The District 205 Board of Education is considering a recommendation from the administration to close Cooke at the end of the 2004-2005 school year. The official recommendation will be made at the May 9 board meeting. The board is not expected to make its decision until June.
Superintendent Neil Sappington said Cooke students will most likely be sent to Lincoln and Nielson if the school closes, but that is subject to change.
Administrators cite declining enrollment throughout the district and a budget deficit of $1.5 million to $2.2 million for the 2005-2006 school year as reasons to close the school.
But those reasons don't make closing Cooke any easier for parents or school officials.
"This is one of the worst recommendations I've had to make to the Board of Education," Sappington told parents Thursday. "I can show you figures all night long - it doesn't ease your pain, it doesn't ease the pain I have."
Sargent said she was president of the Parent Teacher Organization in 1975 when a gas explosion destroyed the south wing of Cooke. She said parents had to fight to get the school rebuilt. Since then Cooke has opened and closed twice for financial reasons.
Cynthia Corral, another former Cooke parent, also knows what it is like to fight for Cooke. She said when the district announced in 1995 it was reopening the school, parents were skeptical because of Cooke's history. She said parents were led to believe they would not lose their school again.

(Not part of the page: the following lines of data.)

Computed values

[r²SCAN+rVV10] Sc4InAl2N7 (Cm), neutral indium-on-scandium antisite (site 1 of 4), 42-atom cell, from the pure elements: formation enthalpy = 4.75 eV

crystal, space group, functional, net spin moment [Bohr magnetons per atom]
GeRb₃Te₃, C2/m, PBE, 0.00
Rh8Hg3Zn3Sn2, Pm-3m, r2SCAN, 0.00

Simulation summary

HSE06 run on VH2P3O10 (space group P21/c) finished: computed lowest direct bandgap = 3.38 eV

"We fought for that. I fought for that for the last 16 years," Corral said. "Why is it always the little guys? Why is it always Cooke School that gets hit?"
Joel Estes, director of curriculum and instruction, told Corral the decision to close Cooke was hard for him, too, because he was principal of the school when it reopened in 1995.

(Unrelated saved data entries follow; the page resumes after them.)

Simulation summary

| Compound | Symmetry | System | Theory | Result | measured |
|---|---|---|---|---|---|
| orthorhombic Al₄TaNb₃O₁₆ | Immm, #71 | neutral niobium on the aluminum site (NbAl) (site 2 of 2), cell size N_atoms = 24 | r2SCAN | mean outward shift of the defect site's first shell of neighbours 0.039 Å; largest shift of a host atom 0.181 Å | - |
| cubic TiWMoNi (110) surface | F-43m, #216 | 8.7 Å slab | PBE | surface energy 2.32 J/m2 | - |
| LaAlFe2O6 | R32 | - | WC | density of states within about 0.4 eV of the Fermi level 0.449 states/eV per atom; spin polarisation near the Fermi level -64.88 %; largest spin moment on one atom 2.591 μB | - |
| SiO2 | Pna21 | Sb substituting for Si, 25% Sb | LDA | net spin moment of the cell 1 μB; largest spin moment on one atom 0.455 μB | - |
| orthorhombic CoCuSi₂ | Pmn2₁, #31 | - | PBE | formation energy -0.21 eV/atom | - |
| cinnabar (HgS) | P3221 | - | PET-OMAD-S+D3(BJ) (machine-learned potential) | volume 21.5 Å³/atom | volume = 23.55 Å³/atom (diffraction) |
| rhombohedral cadmium chloride (CdCl₂) | R-3m, #166 | 2D sheet, 2-layer-thick film | PBE | calculated band gap 3.78 eV | bulk CdCl2 (R-3m): band gap = 6.4 eV (single crystal, near-normal-incidence reflectance) |
| orthorhombic Fe₂CoNi₅ | Pmmm, #47 | aluminum-on-iron substitution (AlFe), 1 in every 8 substituted | r2SCAN | density of states within about 0.4 eV of the Fermi level 0.491 states/eV per atom; spin polarisation near the Fermi level -42.46 %; net spin moment of the cell 40.66 μB; largest spin moment on one atom 3.084 μB | - |
| wurtzite BeO | P63mc | (11-20) surface, 5.4 Å film | PBE0@PBE | calculated smallest direct gap 8.233 eV | bulk BeO (P63mc): band gap = 10.5 eV |
| Sc₂SnO₅ | - | (001)-oriented film, ~10 Å thick, indexed on the ordered crystal's axes | rSCAN | calculated smallest direct gap 4.102 eV | - |
| monoclinic In₂GaAl₂AsSb₄ | C2, #5 | - | r2SCAN | volume 30.1 Å³/atom | - |
| TiTaWN3 | P3m1 | C substituting for N (next to 3 Ta and 3 W), 1 in 12 | r2SCAN | substitution energy 0.62 eV | - |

"It's a very difficult thing for me because I really believe in what's going on at this school," Estes said.
Sargent said the district should redraw the school boundaries to send many of the students who currently attend Lincoln to Cooke, solving the problem of Cooke's low enrollment. She said closing one of the larger schools in the district would save more money than the $500,000 the district will save if it closes Cooke.
"Enrollment-wise it's not possible to close any of the other schools because they can hold more students," Sappington said.
Sargent challenged parents to research the facts before the May 9 school board meeting and try to prove the district wrong.
"When we go to the school board we have to have facts, not just our mouths," Sargent said.
After the meeting, Sargent said she is confident the parents can defeat the district's two reasons for closing the school - enrollment and money - but that won't necessarily keep it from closing.
"They're going to close it if they want to, they just won't have those two reasons," Sargent said.
Deborah Harrison, president of the school board, told parents the board is taking the recommendation seriously.
"It's going to be a tough decision. None of us are taking it lightly. We've already had discussions about alternative solutions and we're going to have more," Harrison said. "We want you to know we hear you, we really do."